Abstract

We investigated age-related effects in cross-modal interactions using tasks assessing spatial perception and object perception. Specifically, an audio-visual object identification task and an audio-visual object localisation task were used to assess putatively distinct perceptual functions in four age groups: children (8-11 years), adolescents (12-14 years), young and older adults. Participants were required to either identify or locate target objects. Targets were specified as unisensory (visual/auditory) or multisensory (audio-visual congruent/audio-visual incongruent) stimuli. We found age-related effects in performance across both tasks. Both children and older adults were less accurate at locating objects than adolescents or young adults. Children were also less accurate at identifying objects relative to young adults, but the performance between young adults, adolescents and older adults did not differ. A greater cost in accuracy for audio-visual incongruent relative to audio-visual congruent targets was found for older adults, children and adolescents relative to young adults. However, we failed to find a benefit in performance for any age group in either the identification or localisation task for audio-visual congruent targets relative to visual-only targets.
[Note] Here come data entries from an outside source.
Predictions of a model fitted to DFT for real and hypothetical materials

amorphous As72Ta14Y14 oxynitride with 33% N; ML-HSE06 (remark: a learned potential made the glass); predicted Eg (with band tails) 3.28 eV
La1 S1 Sb1 in P4/nmm, #129; ML-r2SCAN; enthalpy of formation -1.83 eV/atom
(C12H10O4N2)Cl2 in C2, #5, Mg atom occupying a H lattice site; ML-HSE06 (remark: further charges may be stable); trap level Et − Ev (1+/0) 2.28 eV
KBr in Fm-3m; ML-HSE06; predicted band-gap energy 5.67 eV
In0.9375Ga0.0625As/In0.8125Al0.1875P on In0.2Ga0.8As(001); ML-HSE06 + spin-orbit coupling (remark: this method failed a lab check); CBM of In0.8125Al0.1875P relative to In0.9375Ga0.0625As 0.74 eV
As2 Be1 Sn1 in I-42d, #122; ML-r2SCAN (remark: without LO-TO splitting); maximum zone-center phonon frequency (no LO-TO splitting) 531 cm-1
amorphous Zr79Sr21 oxynitride with 52% N; ML-r2SCAN+rVV10 (remark: a learned potential made the glass); energy of formation ΔEf -2.52 eV/atom
Y2IrSi in P21/m; ML-r2SCAN; bare plasma frequency ωpl 2.94 eV
film of PtSn2(111) [Fm-3m] on Mg3Sb2(10-11) [P-3m1]; ML-r2SCAN+rVV10 with HSE06 band edges (remark: this method failed a lab check); n-type Schottky barrier 0.37 eV
As2 Cs8 Ni3 S26 Ta4 in P2_1/c, #14; ML-r2SCAN+rVV10; enthalpy of formation -1.03 eV/atom
Co2MnO5 in P21/c; ML-r2SCAN+U; average electron effective mass 2.62 m_e
Cu1 In1 S4 Si1 in I-4, #82, As atom occupying a S lattice site; ML-HSE06 (remark: further charges may be stable); acceptor ionization energy (0/1-) 1.45 eV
formula	space group	theory	r²SCAN orientation-averaged coefficient of linear thermal expansion at room temperature [ppm/°C]
Cs3KLi2ScFeF12	P-1	ML-r²SCAN, quasi-harmonic to first order	31.7
FeTa3P3	P-6m2	ML-r²SCAN, quasi-harmonic to first order	7.0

Predictions of a model fitted to DFT for known or invented materials (not calculations)

[ML-r2SCAN with HSE06 band edges] Ag2ZnSiTe4 [I-4], Mn on Zn's site, in the growth that favours it most (remark: further charges may be stable): defect formation energy of the -1 charge state for E_F at the valence band edge = 1.80 eV
[ML-r2SCAN+rVV10] Cu(111) in contact with TaB(111) (CrB type) (remark: this method failed a lab check): work of adhesion W_ad (at most 2γ_metal) = 3.75 J m⁻²
[ML-HSE06] Br6 Ca1 Sn1 Zn1 [P3]: predicted E_g (with SOC) = 3.60 eV
[ML-r²SCAN] Th16Zr3MnFe15Cu5 [P-4m2]: Fermi-level density of states g(E_F) in the presence of SOC = 0.87 per eV per atom
[ML-r²SCAN] ordered MgAl0.5Ga0.5 [P4/mmm]: V/N = 18.7 Å3/atom
[ML-r2SCAN+rVV10 shifted to the HSE06 gap] AgInSnSe4 [I-4]: ordinary refractive index at 589 nm = 3.20
[ML-r²SCAN] Ca1 Mn4 Pt2 Y1 [Amm2]: CIELAB lightness L* = 75.6
[ML-r2SCAN+rVV10] a-ZnO-HfO2-In2O3-SnO2 (molar ratio 72.3:18.8:4.7:4.2) (remark: a learned potential made the glass): average bond length d_avg = 2.033 Å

AgRhS2 [P2/c, no. 13] by ML-r²SCAN -> energy of cohesion 3.96 eV per atom
NaV2 [P6/mmm, no. 191] by ML-r²SCAN -> energy of cohesion 3.14 eV per atom
CsAlAs2Se7 [P21] by ML-r²SCAN+rVV10 -> energy of cohesion 3.21 eV per atom
Ti3Pt4Bi4 [I-42m, no. 121] by ML-r²SCAN -> energy of cohesion 4.73 eV per atom
Cu4PtOs3 [Immm, no. 71] by ML-r²SCAN -> energy of cohesion 5.52 eV per atom
Ba2YTlInBi4 [P-31m, no. 162] by ML-r²SCAN+rVV10 -> energy of cohesion 3.37 eV per atom
Be(NH3)2F2 [P21/c] by ML-r²SCAN+rVV10 -> energy of cohesion 3.93 eV per atom
YK7O12 [Im-3, no. 204] by ML-r²SCAN -> energy of cohesion 3.45 eV per atom
K3BaCoTi4O12 [P3m1, no. 156] by ML-r²SCAN+rVV10 -> energy of cohesion 5.93 eV per atom
Y2RhIr4Ge3 [P-4m2, no. 115] by ML-r²SCAN -> energy of cohesion 6.17 eV per atom
Hf5Pd4Ge [R3m, no. 160] by ML-r²SCAN -> energy of cohesion 5.84 eV per atom
PtRh7 [Fm-3m, no. 225] by ML-r²SCAN -> energy of cohesion 5.50 eV per atom
GaNi5Pd [P4/mmm, no. 123] by ML-r²SCAN -> energy of cohesion 4.35 eV per atom
Ni3Ir2 [Immm, no. 71] by ML-r²SCAN -> energy of cohesion 5.60 eV per atom
MgAg4Ga3 [Pmm2, no. 25] by ML-r²SCAN -> energy of cohesion 2.71 eV per atom
SrInUBr6 [P-31c, no. 163] by ML-r²SCAN+rVV10 -> energy of cohesion 3.84 eV per atom
ZnIn2 [P4/mmm, no. 123] by ML-r²SCAN -> energy of cohesion 2.02 eV per atom
Sr2ZnCuBi [P4/mmm, no. 123] by ML-r²SCAN -> energy of cohesion 2.70 eV per atom
InNi4Sb [C2/m] by ML-r²SCAN -> energy of cohesion 4.02 eV per atom
Ba3Co4As4 [I-43m, no. 217] by ML-r²SCAN -> energy of cohesion 3.91 eV per atom
CaVWO6 [P4mm, no. 99] by ML-r²SCAN -> energy of cohesion 6.26 eV per atom
Si2H7N3O3 [Pna21, no. 33] by ML-r²SCAN+rVV10 -> energy of cohesion 4.43 eV per atom
ordered Hf0.25Zr0.75SnO3 [P1, no. 1] by ML-r²SCAN -> energy of cohesion 6.29 eV per atom
Y4SnC2Bi [P-6m2, no. 187] by ML-r²SCAN+rVV10 -> energy of cohesion 5.59 eV per atom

Task: estimate the ML-r²SCAN+rVV10 result for amorphous Zr0.5Sr0.36La0.14O1.57 (remark: a learned potential made the glass).
Answer: density 5.12 g/cm³

Task: estimate the ML-r²SCAN+rVV10 result for Pm-3m YB6(110) on Fdd2 TiP2S6(100) (remark: this method failed a lab check).
Answer: work of separation 0.98 J/m²

Q: What does ML-r2SCAN give for monoclinic CsPtNi5MnAs2 in P21/m?
A: The bulk modulus is 63 GPa.

Q: What does ML-r²SCAN+rVV10 on a learned potential's paths give for diffusion of interstitial aluminum in cubic ordered In0.875Al0.125P in F-43m (ion charge: 3, path: the easiest)?
A: The migration barrier is 1.53 eV.

Task: estimate the ML-r²SCAN+rVV10 result for face-centered cubic Au(110)/cubic RuAl(110) (remark: this method failed a lab check).
Answer: work of separation 3.20 J/m²

Task: estimate the ML-r2SCAN result for a (0 0 1) slab of orthorhombic CeAuIn2 in Cmcm.
Answer: work function 3.87 eV

Task: estimate the ML-r²SCANh result for TcSi23O44(BO3) in P1 (remark: without LO-TO splitting).
Answer: top optical phonon 1351 cm-1

Task: estimate the ML-r2SCAN result for amorphous Si52Ta48 oxide (remark: a learned potential made the glass).
Answer: formation energy -2.92 eV/atom

Task: estimate the ML-r2SCAN result for triclinic LiBi3 in P-1.
Answer: phonon-limited resistivity at 300 K 77 μΩ cm

Q: What does ML-r²SCAN+rVV10 give for rhombohedral SrSn2As2(0001)/CsCl-type TiTc(100) (remark: this method failed a lab check)?
A: The work of separation is 2.76 J/m².

Task: estimate the ML-r2SCAN result for VRh on top of CdZnTe2(110).
Answer: interface energy 0.84 J/m²

Task: estimate the ML-r2SCAN result for monoclinic Hf2CuSn2 in C2/m.
Answer: plasma frequency 3.13 eV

B4C(010) [Cm] contacted by LiPb(01-12) [R-3m] by ML-r²SCAN+rVV10 with HSE06 band edges (remark: this method failed a lab check) → n-type Schottky barrier height 2.21 eV
SrBTlSe4 in #125 by ML-r²SCAN and r²SCAN+rVV10 → εs 15.2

Our findings suggest that visual information dominated when identifying or localising audio-visual stimuli. Furthermore, on the basis of our results, object identification and object localisation abilities seem to mature late in development and that spatial abilities may be more prone to decline as we age relative to object identification abilities. In addition, the results suggest that multisensory facilitation may require more sensitive measures to reveal differences in cross-modal interactions across higher-level perceptual tasks.